Since the combined efforts of NCSA and DHS have been taking place, the month has grown in reach and participation. Operated in many respects as a grassroots campaign, the month’s effort has grown to include the participation of a multitude of industry participants that engage their customers, employees and the general public in awareness, as well college campuses, non-profits and other groups.
Since 2009, the month’s theme has been “Our Shared Responsibility.” The theme reflects the role that everyone - from large enterprises to individual computer users - have in securing the digital assets in their control.
In 2009, DHS Secretary Janet Napolitano launched NCSAM at an event in Washington, D.C., becoming the highest-ranking government official to participate in the month’s activities. In subsequent years, leading administration officials from DHS, the White House and other agencies have regularly participated events across the country.

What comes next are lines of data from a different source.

O 2.496 4.404 6.561
Zr 4.033 6.059 6.648
O -3.155 8.109 6.562
O 4.819 8.087 6.63
Zr -1.617 9.764 6.647
Zr 3.741 2.632 7.046
Zr -1.91 6.337 7.046
Zr 4.411 10.042 7.046
Zr 6.226 0.108 7.101
Zr 0.575 3.813 7.1
Zr 6.894 7.518 7.101
O 1.75 2.014 7.175
O 8.07 5.719 7.178
O 2.42 9.424 7.178
Zr 0.501 0.4 7.405
Zr 6.821 4.106 7.405
Zr 1.17 7.811 7.405
O 5.89 2.14 7.743
O 0.24 5.845 7.743
O 6.559 9.55 7.743
O -0.659 2.231 8.026
O 5.661 5.936 8.027
O 0.011 9.641 8.027
O 8.57 3.07 8.241
O 2.919 6.775 8.241
O -2.731 10.48 8.24
O 3.801 3.026 8.993
O -1.857 6.711 8.983
O 4.463 10.417 8.996
O 6.684 0.194 9.335
O 1.039 3.893 9.314
O 7.35 7.607 9.305
O 0.243 0.315 9.547
O 6.563 4.017 9.542
O 0.917 7.726 9.543
Zr -0.083 5.727 9.839
Zr 6.225 9.441 9.849
Zr 5.541 2.047 9.888
O 4.244 0.469 10.026
O -1.399 4.17 10.034
O 4.908 7.876 10.022
Zr 6.05 6.032 10.122
Zr -0.273 2.339 10.168
Zr 0.391 9.751 10.167
Zr 8.625 3.541 10.256
Zr 2.962 7.258 10.272
Zr -2.683 10.968 10.258
O 9.74 1.715 10.408
O 4.104 5.449 10.446
O -1.567 9.146 10.397
Zr 8.421 0.15 10.601
Zr 2.805 3.857 10.607
Zr -2.873 7.578 10.574
O 1.787 1.883 10.892
O 8.114 5.571 10.864
O 2.444 9.274 10.906
O 7.309 1.991 11.123
O 1.644 5.688 11.102
O -4.003 9.402 11.109
O -1.08 6.656 11.419
O 4.545 2.916 11.483
O 5.212 10.281 11.469
O 6.159 6.601 12.121
O -0.244 2.772 12.188
O 0.436 10.198 12.196
O 8.986 3.658 12.395
O -2.321 11.057 12.388
O 3.247 7.366 12.451
O 8.085 0.026 12.715
O 2.476 3.77 12.727
O -3.201 7.45 12.677
Zr 1.507 1.773 13.027
Zr 7.872 5.464 13.005
Zr 2.17 9.191 13.063
O 6.557 3.919 13.236
O 0.266 0.174 13.312
Zr 7.719 2.077 13.332
Zr 2.054 5.739 13.348
Zr -3.502 9.502 13.325
Zr -1.08 6.95 13.367
Zr 5.259 10.667 13.41
Zr 4.568 3.326 13.531
O 0.053 5.138 13.623
Zr 5.086 7.29 13.628
O 0.955 7.557 13.563
O 5.8 1.489 13.747
O 9.823 1.5 13.807
Zr -1.368 3.529 13.771
O -1.468 8.921 13.799
Zr -0.682 10.991 13.774
O 4.137 5.443 13.88
O 6.542 8.905 13.86
O 3.299 1.754 14.085
O 4.001 9.096 14.129
O -2.366 5.484 14.153
O 6.724 6.292 14.729
O 0.414 2.637 14.755
O 1.024 10.042 14.774
O 8.603 3.136 15.017
O -2.612 10.559 15.037
H 0.981 3.308 15.162
H 7.241 6.967 15.183
H 0.772 9.287 15.317
H 1.926 0.203 15.434
H 8.138 3.885 15.406
O 2.072 5.358 15.454
O 4.851 3.52 15.727
H 1.259 5.487 15.949
H 3.187 5.261 16.212
C 4.942 4.368 16.634
O 4.058 5.266 16.879
H 6.816 5.157 17.141
H 6.656 3.425 17.49
C 6.145 4.384 17.524
H 5.872 4.653 18.543

A slab (C2H16O80Zr36), relaxed in r2SCAN+rVV10 with the first 45 atoms held:
134
Lattice="11.9703 0 0 -4.9808 11.1149 0 0 0 31" pbc="T T F"
H 0.136 2.003 5.001
H 6.455 5.707 5.001
H 0.808 9.414 5
H 7.439 2.711 5.131
H 1.79 6.416 5.131
H -3.862 10.115 5.135
O -0.314 2.757 5.399
O 6.005 6.461 5.4
O 0.357 10.167 5.4
O 7.946 3.331 5.665
O 2.297 7.037 5.664
O -3.355 10.739 5.665
O 10.665 0.424 6.316
O 5.014 4.129 6.315
O -0.636 7.834 6.316
O 4.149 0.677 6.63
O 8.146 0.699 6.563
Zr 9.684 2.355 6.648
O -1.501 4.382 6.631
O 2.496 4.404 6.561
Zr 4.033 6.059 6.648
O -3.155 8.109 6.562
O 4.819 8.087 6.63
Zr -1.617 9.764 6.647
Zr 3.741 2.632 7.046
Zr -1.91 6.337 7.046
Zr 4.411 10.042 7.046
Zr 6.226 0.108 7.101
Zr 0.575 3.813 7.1
Zr 6.894 7.518 7.101
O 1.75 2.014 7.175
O 8.07 5.719 7.178
O 2.42 9.424 7.178
Zr 0.501 0.4 7.405
Zr 6.821 4.106 7.405
Zr 1.17 7.811 7.405
O 5.89 2.14 7.743
O 0.24 5.845 7.743
O 6.559 9.55 7.743
O -0.659 2.231 8.026
O 5.661 5.936 8.027
O 0.011 9.641 8.027
O 8.57 3.07 8.241
O 2.919 6.775 8.241
O -2.731 10.48 8.24
O 3.793 3.008 8.982
O -1.863 6.691 8.997
O 4.471 10.417 8.987
O 6.681 0.187 9.31
O 1.025 3.909 9.319
O 7.357 7.593 9.329
O 0.238 0.31 9.546
O 6.57 4.023 9.544
O 0.909 7.721 9.54
Zr 5.555 2.03 9.839
Zr -0.092 5.738 9.847
Zr 6.233 9.44 9.856
O 4.252 0.464 10.045
O 4.923 7.875 10.033
O -1.405 4.168 10.065
Zr -0.274 2.337 10.178
Zr 6.041 6.038 10.178
Zr 0.384 9.739 10.166
Zr 8.622 3.546 10.282
Zr 2.971 7.262 10.254
Zr -2.686 10.958 10.251
O 9.743 1.725 10.43
O 4.084 5.446 10.396
O -1.574 9.128 10.39
Zr 8.429 0.15 10.563
Zr 2.775 3.877 10.578
Zr -2.878 7.56 10.604
O 1.798 1.871 10.852
O 8.099 5.551 10.925
O 2.451 9.279 10.874
O 7.3 1.988 11.092
O 1.65 5.714 11.122
O -4.003 9.399 11.117
O 4.567 2.965 11.407
O -1.081 6.627 11.45
O 5.212 10.305 11.45
O -0.205 2.791 12.199
O 6.08 6.486 12.213
O 0.42 10.119 12.192
O 3.314 7.376 12.403
O -2.319 11.056 12.385
O 8.931 3.62 12.508
O 8.087 0.021 12.656
O 2.443 3.744 12.665
O -3.223 7.451 12.695
Zr 1.537 1.766 13.001
Zr 2.186 9.181 13.014
Zr 7.82 5.454 13.075
O 0.245 0.174 13.245
Zr 7.706 1.995 13.3
Zr 2.146 5.79 13.331
Zr -3.566 9.483 13.336
Zr 4.582 3.239 13.362
Zr -1.06 6.96 13.396
O 0.958 7.589 13.446
Zr 5.244 10.711 13.396
O 5.701 1.386 13.502
O 6.609 3.813 13.506
O 4.18 5.219 13.746
Zr -0.715 10.963 13.746
Zr -1.263 3.578 13.827
O 0.202 5.183 13.826
Zr 4.973 7.264 13.801
O -1.484 8.902 13.839
O 9.76 1.573 13.857
O 6.483 8.918 13.858
O 3.304 1.783 14.139
O -2.339 5.464 14.097
O 3.982 9.185 14.111
O 0.503 2.524 14.718
O 6.686 6.308 14.771
O 1.048 10.104 14.802
O -2.68 10.565 15.018
O 3.109 6.827 15.061
H 0.989 3.063 15.348
H 1.846 0.212 15.396
O 7.516 1.428 15.422
H 7.193 6.828 15.401
H 0.787 9.372 15.372
H 6.999 0.61 15.527
H 2.703 7.6 15.465
O 10.109 3.439 15.857
H 8.346 1.44 16.031
C 10.27 2.553 16.778
O 9.535 1.566 16.933
H 0.204 1.993 17.52
H -0.109 3.743 17.626
C -0.55 2.754 17.731
H -0.888 2.596 18.755

Relaxed point defects in Mg3MoO6 (R-3)

Each is one defect in a periodic cell, named by the atoms that it adds and removes. Nearby atoms may have rearranged, and its site needn't be the most stable one. Unless it was free, the lattice is the bulk crystal's, which may come from another functional.

O in place of one Mo atom (Mg24Mo7O49, charge +4), loosely relaxed in r2SCAN:
80
Lattice="0 0 -10.1142 -8.6075 4.9696 -3.3714 8.6075 4.9696 -3.3714" pbc="T T T"
O 0.692 8.831 -15.898
Mo 4.231 7.47 -15.015
Mg -1.376 8.16 -14.687
O 2.58 7.862 -14.305
O -3.737 5.981 -14.148
O -1.007 8.668 -12.851
O 7.247 4.919 -12.418
O -1.506 5.252 -12.361
O 0.896 6.294 -12.435
O 0.54 3.709 -12.255
Mg 4.975 5.439 -12.274
Mg -3.461 5.416 -12.247
Mg 2.074 7.878 -12.219
Mo 4.303 2.565 -11.668
Mg 2.066 4.692 -11.46
O -5.129 6.16 -11.386
Mg -0.76 7.069 -11.438
Mg -1.329 3.537 -11.301
Mg -6.714 5.013 -11.254
O 3.346 6.167 -11.273
O -2.753 7.268 -11.205
O 2.664 2.685 -10.824
O 5.276 3.829 -10.77
O 0.612 8.511 -10.821
O -3.357 3.73 -10.685
Mo -4.277 7.319 -10.105
Mo 4.229 7.35 -10.11
O 1.566 4.773 -9.512
O -0.957 3.676 -9.387
O -7.055 4.841 -9.397
O -0.542 6.637 -9.348
O -3.732 5.944 -8.962
Mg 0.969 8.298 -8.967
Mg 2.375 2.918 -8.907
O 4.91 6.061 -8.912
O 2.779 7.542 -8.846
Mg -3.001 4.095 -8.717
Mg 5.633 4.177 -8.741
Mo -0.006 5.083 -8.557
O 0.867 1.784 -8.385
Mg -1.005 1.979 -8.065
O -2.909 2.145 -8.011
Mg -5.773 5.692 -8.012
Mg -2.251 7.032 -7.971
O 3.766 3.853 -7.854
Mg 3.014 5.704 -7.918
O -4.988 3.809 -7.839
O -0.677 8.781 -7.708
O 0.829 3.064 -7.539

O 5.532 0.893 14.868
O 9.185 5.852 15.284
Hf 3.508 7.448 15.29
Eu 0.69 0.879 15.409
Eu 10.3 7.721 15.538
Si 4.114 0.388 15.607
O 4.61 5.827 15.576
Eu 7.079 9.521 15.697
O 3.76 3.199 15.878
O 4.61 9.318 15.922
O 9.791 2.977 15.994
O 9.147 10.066 16.246
O 1.871 7.709 16.328
O 3.997 0.895 17.191
O 1.179 10.083 17.172
O 1.163 2.053 17.274
O 6.266 4.128 17.442
O 6.79 7.765 17.501
O 6.471 0.207 17.578
Hf 5.354 6.011 17.589
Hf 4.577 2.942 17.701
O 4.077 7.573 17.729
O 9.981 7.857 17.863
Ga 9.938 9.769 17.913
Hf 10.237 3.211 18.009
O 0.901 4.723 18.192
O 3.763 4.775 18.15
Hf 4.898 9.415 18.19
Eu 1.88 7.986 18.497
O 8.588 5.453 18.587
Hf 2.01 0.903 18.684
O 8.407 2.422 18.691
Hf 8.276 7.384 18.935
O 3.186 9.769 19.035
O 3.209 2.503 19.098
O 8.555 9.72 19.219
Hf 7.254 0.755 19.294
Hf 7.281 4.149 19.353
O 5.891 2.508 19.495
Hf 2.308 4.342 19.521
O 5.847 5.748 19.452
O 0.623 10.06 19.487
O 0.746 2.496 19.738
O 5.868 9.636 19.889
O 1.861 6.313 20.022
O 7.37 7.013 20.7
O 9.691 7.805 20.729
O 8.945 3.847 20.993
O 3.937 4.294 21.192
O 6.568 0.913 21.301
O 9.275 1.017 21.33
O 6.465 4.359 21.311
O 4.004 7.764 21.317
Hf 10.362 9.824 21.267
O 3.954 0.915 21.352
O 1.183 4.387 21.535
Hf 0.513 6.383 21.518
Hf 5.444 2.641 21.688
Hf 5.55 6.174 21.718
Hf 0.112 2.585 21.795
O 1.255 0.728 21.86
Hf 5.351 9.854 22.031
O 1.276 8.332 22.065
Hf 8.126 7.596 22.39
O 6.15 8.122 22.52
Hf 8.037 4.287 22.713
O 9.429 6.02 22.726
Hf 2.731 4.39 22.837
O 8.865 9.495 22.828
Hf 7.905 0.974 22.866
Hf 2.83 1.11 22.999
Hf 2.971 7.736 22.975
O 4.077 2.711 23.228
O 6.798 2.726 23.196
O 4.156 6.002 23.237
O 6.999 5.961 23.215
O 9.273 2.644 23.348
O 1.701 6.145 23.279
O 1.6 2.72 23.4
O 3.532 9.691 23.423
O 6.288 0.031 23.606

In 2010, the kickoff of National Cyber Security Awareness Month also included the launch of the STOP. THINK. CONNECT. campaign. President Obama’s proclamation for the month includes STOP. THINK. CONNECT. as the national cybersecurity education and awareness message.
Also in 2010, NCSA began moving the launch of the month to sites around the country. The month has been launched in Seattle, WA, Ypsilanti, MI, Omaha, NE, and Boston, MA.
Starting in 2011, NCSA and DHS developed the concept of weekly themes during the month. This idea was based on feedback from stakeholders that the many aspects of cybersecurity should be better articulated, making it easier for other groups to align with specific themes. Themes have included education, cybercrime, law enforcement, mobility, critical infrastructure and small and medium-sized businesses.
The reach of NCSA has grown exponentially since 2004. In 2013, NCSAM had a total estimated media reach of 7.8 billion people.
The collaboration of NCSA and DHS on National Cyber Security Awareness Month is highlighted by many of one the successful public-private partnerships that are so critical to cybersecurity.